EDITORIAL PAGE — Whose side are they on?

The president of Crown Butte Mines was right to question the integrity of the environmental review process in the United States at last year’s Northwest Mining Conference in Spokane, Wash.

It is easy to understand the company’s frustration. Crown Butte has been working for more than five years to advance the New World copper-gold project in Montana, but this effort has been thwarted by a well-organized effort to quash the proposed mine.

New World has become the cause cl bre for misinformed environmentalists who believe that by stopping the project they will have protected an American treasure, Yellowstone Park, from being “degraded.” Leading the charge, at least on the international stage, is the World Heritage Committee (an arm of the United Nations agency, UNESCO) which recently declared that the project poses a danger to Yellowstone.
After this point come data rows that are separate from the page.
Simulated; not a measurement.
{"formula": "Cs2CuPuBr6", "space_group": "C2/m", "property": "magnetic ground state among collinear orders", "method": {"name": "r²SCAN+rVV10", "program": "dft", "known_error": "On compounds of Ce, Yb and the actinides in our tests, it told rightly whether a magnet has a net moment or is an antiferromagnet in 29 of 41, and gave moments to 30 of 43 that have no magnetic order."}, "notes": ["The moments are spins alone, and a site's is that within a sphere whose radius is about 0.4 of its atom's shortest bond.", "r²SCAN binds monovalent Cu in halides too weakly against divalent Cu and the metal, by 0.3 to 0.5 eV for each Cu atom in our tests against measurement. So it makes the real CuCl, CuBr and CuI unstable, and halides with less Cu too stable.", "A partly filled 5f shell has several states in r²SCAN, and a calculation can end in one that is up to 0.1 eV per atom above the lowest, with another gap and another ranking of the magnetic orders. An order of the 5f electrons can distort a crystal far more here than it really does: in our tests it strained a cubic one by 3.5%.", "The moments on plutonium are the spins alone, without the orbital moment, which opposes the spin and is usually as large or larger. The real moments on plutonium, and their order, may be quite different, or they may vanish. With five 5f electrons plutonium's real moment is about 1 μB at most, and with six it is zero, so a larger spin here doesn't mean a larger real moment.", "r²SCAN puts the filled 5f levels of plutonium too high and the empty ones too low, so the real gap may be much wider than r²SCAN's, as it was by 1.5 to 2 eV in our tests of three dioxides.", "With spin–orbit coupling a gap in r²SCAN+rVV10 is usually too narrow, so it needn't be nearer the real one than the gap without."], "caution": "Some of these results are doubtful; see the notes after them.", "structure": {"cell": {"a": 13.046, "b": 7.859, "c": 6.665, "beta": 91.18}, "sites": [["Cs", "4i", 0.3487, 0, 0.2273], ["Cu", "2a", 0, 0, 0], ["Pu", "2c", 0, 0, 0.5], ["Br", "4i", 0.1527, 0, 0.8183], ["Br", "8j", 0.1025, 0.2587, 0.2825]], "relaxed_in": "r²SCAN+rVV10", "starting_structure": "a calculated one from the Alexandria database"}, "values": {"magnetic_order": "ferromagnetic", "kind_of_order_is_decided_in_this_method": false, "net_moment_μB_per_formula_unit": 5.0, "magnetisation_T": 0.17, "site_moments_μB": {"Pu": 4.79}, "with_spin_orbit": {"sizes_of_spin_moments_μB": {"Pu": 4.62}, "net_spin_moment_μB_per_formula_unit": 4.86}, "without_it_on_the_same_k_points": {"sizes_of_spin_moments_μB": {"Pu": 4.79}, "net_spin_moment_μB_per_formula_unit": 5.0}, "list_of_orders_from_another_structure_or_filling": [{"order": "spins opposed in all of the Pu–Pu pairs at 6.56 Å and 1/3 at 7.67 Å", "energy_meV_per_magnetic_atom": -15.0}, {"order": "spins opposed in all of the Pu–Pu pairs at 6.56 Å and 2/3 at 7.67 Å", "energy_meV_per_magnetic_atom": -0.4}, {"order": "spins opposed in half of the Pu–Pu pairs at 6.56 Å and 1/3 at 7.67 Å", "energy_meV_per_magnetic_atom": -0.2}, {"order": "parallel spins", "energy_meV_per_magnetic_atom": 0}]}, "ground_state": {"method": "r²SCAN+rVV10", "program": "dft", "energy_above_hull_meV_per_atom": 21}, "notes_on_the_results": {"notes": ["The values with spin–orbit coupling rest on a further run, with no atom moved and the spins started along c. All the others leave it out. A first run with the coupling lost most or all of the spin moments, or their order, so the values with it are from a repeat, which started from larger moments and ended lower in energy. A small change in an actinide's spin doesn't show that the coupling matters little.", "By their coarse meshes of k-points, the list's energies can be several meV off.", "The runs in the list of orders had another structure, spin state or filling of the orbitals than the ground state, so their energies don't measure the coupling of its spins.", "The crystal's relaxation began in space group P-3m1 with 10 atoms in the primitive cell, and didn't keep that symmetry.", "The magnetic order is undecided, since the lowest states are too close to rank with confidence. One of them has opposed spins and no net moment, and the values are for another.", "This is the lowest state found from seven collinear starts. The list's distances and energies, per Pu, are from rougher runs with fewer k-points, on the structure to which parallel spins first relaxed. With the two compared states relaxed and with the full k-points, the best other state lies 0.5 meV per Pu higher. The list leaves out further states, from +0.1 up.", "Parallel spins gain 56 meV per Pu by a distortion that changes the crystal's symmetry, to which an opposed order led, and the comparison allows for that. Much of that gain may come from another filling of the f orbitals, and not from the atoms' moves."]}}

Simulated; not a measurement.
{"formula": "Pr(OH)3", "space_group": "P6_3/m", "property": "orbital make-up of the electronic states", "method": {"name": "r²SCAN, with Löwdin's projections of the states", "program": "our DFT code", "known_error": "In our tests on 61 crystals, our DFT code and VASP agreed within 0.05 eV on a centre and 1 point on a share nine times in ten, but another choice of orbitals often changes a share by 10 to 60% of itself, and typically moves a centre by 0.1 eV, or by 0.3 for an early metal's d and 0.7 for a metal's p."}, "notes": ["Our DFT code projects the states on free atoms' orbitals, made orthogonal by Löwdin's method, and our own script averages over energy, so counts and shares are approximate.", "A shell's centre is the mean energy of the middle 80% of its filled states, over all its element's atoms, and its marks are the means around their 10% and 90% points. Its count includes its share of the bonds, so a formally empty shell has one too.", "What a shell has below the lowest energy that is counted, as in the 2s bands of N, O and F, is left out, so its count can be short.", "Energies are from the valence-band top, and states are counted down to −12 eV. A shell may have gaps between its marks, so its centre is a mean and needn't be a level. Weight in a distant band can pull a mark far out, and the centre too.", "The shares of the highest filled and the lowest empty state are means over any states that are degenerate with them. Those within 0.3 eV can differ, since a flatter band nearby can outweigh that state.", "The d shell of Pr is wide enough to take in part of the neighbours' states, so its weight in the filled states can be too high.", "The remaining notes are on the crystal's structure and ground state.", "Pr is calculated as trivalent, with its 4f electrons held in the core, so their moment and levels are left out. Its PAW file is pslibrary's, regenerated with an added f projector that was set by agreement with VASP.", "Pr's filled 4f level can really lie above the anions' bands, and narrow the gap greatly.", "The gap in r²SCAN is usually too narrow, unless a real 4f level lies inside it."], "caution": "Some of these results are doubtful; see the notes after them.", "structure": {"cell": {"a": 6.494, "c": 3.773}, "sites": [["Pr", "2c", "1/3", "2/3", 0.25], ["O", "6h", 0.3921, 0.0819, 0.25], ["H", "6h", 0.2749, 0.1313, 0.25]], "relaxed_in": "r²SCAN", "starting_structure": "a calculated one from the Materials Project"}, "values": {"filled_shells": {"Pr 5d": {"electrons_per_atom": 1.2, "centre_eV": -2.63, "lower_mark_eV": -5.5, "upper_mark_eV": -1.2}, "O 2p": {"electrons_per_atom": 4.9, "centre_eV": -2.31, "lower_mark_eV": -5.4, "upper_mark_eV": -0.7}, "H 1s": {"electrons_per_atom": 0.3, "centre_eV": -5.13, "lower_mark_eV": -5.6, "upper_mark_eV": -4.2}}, "shares_within_0.3_eV_of_the_valence_band_top_percent": {"O 2p": 97, "the rest": 2}, "shares_within_0.3_eV_of_the_conduction_band_bottom_percent": {"H 1s": 39, "O 2p": 14, "the rest": 48}, "shares_of_the_highest_filled_state_percent": {"O 2p": 98, "the rest": 2}, "shares_of_the_lowest_empty_state_percent": {"H 1s": 37, "O 2p": 11, "the rest": 52}}, "ground_state": {"method": "r²SCAN", "program": "our DFT code", "energy_above_hull_meV_per_atom": 0, "magnetic_order_without_4f_moments": "none"}, "notes_on_the_results": {"notes": ["The rest of the states lies in shells that aren't named, such as most elements' outer s, or in no orbital, as between the atoms. At the conduction-band bottom it is so large that the named shells are a poor description. Most metals' empty p shells aren't projected on, so their neighbours' counts and shares take in part of that weight.", "The remaining notes are on the crystal's structure and ground state.", "Learned potentials relaxed some other structures of this formula and put them higher, and DFT didn't calculate them, so one may still be lower."]}, "run_times": {"this_property": ["Our DFT code, r²SCAN single point with density of states (14 atoms, 175 k-points, 1,500-point k-mesh for the density of states): 8 s on 16 vCPUs (AMD EPYC)."]}}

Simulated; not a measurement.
{"formula": "Er2Mg2Ru", "space_group": "I4/mmm", "property": "shifts of the vibrations at Γ with pressure", "method": {"name": "harmonic modes at Γ, from force constants by perturbation theory in r²SCAN, in cells with 2% less and more volume, with the shape and atoms relaxed", "program": "Our DFT code, with our own scripts for the modes and their slopes", "known_error": "In our only test on a metal, Sb, the slope was nearly twice the measured one, while in 14 insulators without moments, half of 62 measured slopes, all under 10 cm⁻¹ per GPa, were met within 0.4."}, "notes": ["A Grüneisen parameter is −d ln ν/d ln V, and a slope is that times the frequency over the bulk modulus, both at zero pressure and 0 K.", "In our tests, two codes' Grüneisen parameters differed by up to 0.15 for lines above 170 cm⁻¹, and mostly by up to 0.4 for those from 90 to 150, and none under 90 was compared. For a line near 90 cm⁻¹ that pressure softens fast, they were −5.9 and −4.4.", "In our tests on 20 non-magnetic metals in r²SCAN, 1.5 times the k-points along each axis changed the highest line's Grüneisen parameter by 3% or less in 18, and by 10 and 14% in the other two.", "The k-points can move a metal's low modes far: in our tests a denser mesh raised one by half in one metal, and made a large imaginary one real in another.", "Our tests of these vibrations against measurement had no crystal with a partly filled 4f shell in the core.", "The remaining notes are on the crystal's structure and ground state.", "Er is calculated as trivalent, with its 4f electrons held in the core, so their moment and levels are left out. Its PAW file is pslibrary's, regenerated with an added f projector that was set by agreement with VASP."], "caution": "Some of these results are doubtful; see the notes after them.", "structure": {"cell": {"a": 3.38, "c": 20.193}, "sites": [["Er", "4e", 0, 0, 0.4201], ["Mg", "4e", 0, 0, 0.2021], ["Ru", "2a", 0, 0, 0]], "relaxed_in": "r²SCAN", "starting_structure": "a calculated one from the Materials Project"}, "values": {"highest_mode_slope_cm-1_per_GPa": 9.5, "highest_mode_gruneisen_parameter": 2.22, "least_gruneisen_parameter_of_modes_from_50_cm-1": 0.7, "modes": [{"frequency_cm-1": 65, "symmetry": "Eg", "allowed_in": "Raman", "gruneisen_parameter": 1.3, "slope_cm-1_per_GPa": 1.6, "kinetic_energy_and_motion": "Er 99%"}, {"frequency_cm-1": 116, "symmetry": "Eu", "allowed_in": "infrared", "gruneisen_parameter": 1.9, "slope_cm-1_per_GPa": 4.1, "kinetic_energy_and_motion": "Mg 81%, Ru 18%"}, {"frequency_cm-1": 127, "symmetry": "A2u", "allowed_in": "infrared", "gruneisen_parameter": 1.8, "slope_cm-1_per_GPa": 4.2, "kinetic_energy_and_motion": "Mg 83%, Ru 15%"}, {"frequency_cm-1": 135, "symmetry": "Eu", "allowed_in": "infrared", "gruneisen_parameter": 1.3, "slope_cm-1_per_GPa": 3.1, "kinetic_energy_and_motion": "Ru 61%, Er 30%"}, {"frequency_cm-1": 143, "symmetry": "A1g", "allowed_in": "Raman", "gruneisen_parameter": 0.7, "slope_cm-1_per_GPa": 1.8, "kinetic_energy_and_motion": "Er 96%"}, {"frequency_cm-1": 167, "symmetry": "A2u", "allowed_in": "infrared", "gruneisen_parameter": 0.8, "slope_cm-1_per_GPa": 2.3, "kinetic_energy_and_motion": "Ru 64%, Er 29%"}, {"frequency_cm-1": 210, "symmetry": "Eg", "allowed_in": "Raman", "gruneisen_parameter": 2.5, "slope_cm-1_per_GPa": 9.6, "kinetic_energy_and_motion": "Mg 99%"}, {"frequency_cm-1": 236, "symmetry": "A1g", "allowed_in": "Raman", "gruneisen_parameter": 2.22, "slope_cm-1_per_GPa": 9.5, "kinetic_energy_and_motion": "Mg 96%"}], "bulk_modulus_GPa": 55, "percent_change_of_axes_for_1_percent_of_volume": {"a": 0.16, "c": 0.69}}, "ground_state": {"method": "r²SCAN", "program": "our DFT code", "energy_above_hull_meV_per_atom": 0, "magnetic_order_without_4f_moments": "none"}, "notes_on_the_results": {"notes": ["If it's really a metal, free electrons largely hide the infrared lines.", "A separate calculation of its harmonic spectrum, by frozen waves, found no imaginary mode at its own wavevectors."]}, "run_times": {"this_property": ["Our DFT code, r²SCAN relaxation in a fixed cell, 7 runs (5 atoms, 1,125 k-points): from 8 s (2 steps) to 25 s (4 steps) on 16 vCPUs, summing to 1.7 min.", "Our DFT code, r²SCAN DFPT Γ-point phonons with their ground state, 3 runs (5 atoms, 1,125 k-points): 11 to 13 min each on 16 vCPUs (Intel Xeon), summing to 36 min.", "Together these used 9.9 vCPU-hours."]}}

The committee previously had the park named a World Heritage Site.

The proposed mine is, in fact, in an area that was mined decades ago and, moreover, is situated well outside the park’s boundaries. The land encompassing the project was purposefully excluded from the park because of its known mineral potential.

Crown Butte President Joseph Baylis explains that the project area was mined as far back as the 1870s, and is “more akin to an abandoned industrial site than a pristine wilderness.” He points out, as he has time and again, that the company has reclaimed land that was damaged years ago. The company also has a U.S. Forest Service award to show for its effort. And, contrary to what some critics claim, no drainage from the mine will flow into the park.

Crown Butte has worked with 20 state and federal agencies and spent more than $40 million to move the project forward. It spends between $2.4 million and $4 million annually to maintain the permitting process.

Baylis’ main concern is that this process, under the National Environmental Policy Act, is being manipulated “to frustrate legitimate business.” In particular, he points out that some federal employees working in agencies with regulatory authority are helping outside interests oppose the project.

As an example, he cites a public meeting at Mammoth Hotspring, Mont., where some of the most outspoken opponents of the mine were members of the National Park Service, the Environmental Protection Agency and the Department of the Interior. “And yet, these are the same people we have entrusted with the permitting process,” he adds.

Crown Butte further criticizes the federal government for “co-operating” with the World Heritage Committee against the project, a charge the Department of the Interior denies. Even so, the New World issue has become a political, rather than a scientific, issue. On that level, Crown Butte is right not to accept the World Heritage Committee as a legitimate source for a scientific review.

Crown Butte says disallowing the mine for solidly scientific reasons would be acceptable. What it will not accept, Baylis says, “is prejudice and subversion of the regulatory process.” We agree with this view, because if subversion can be directed at Crown Butte, it can be directed at other mining companies as well. If there is to be confidence in the permitting process, rules and regulations must be dealt with by government agencies on a fair and impartial basis, using the tools of science and reason, rather than emotion and rhetoric.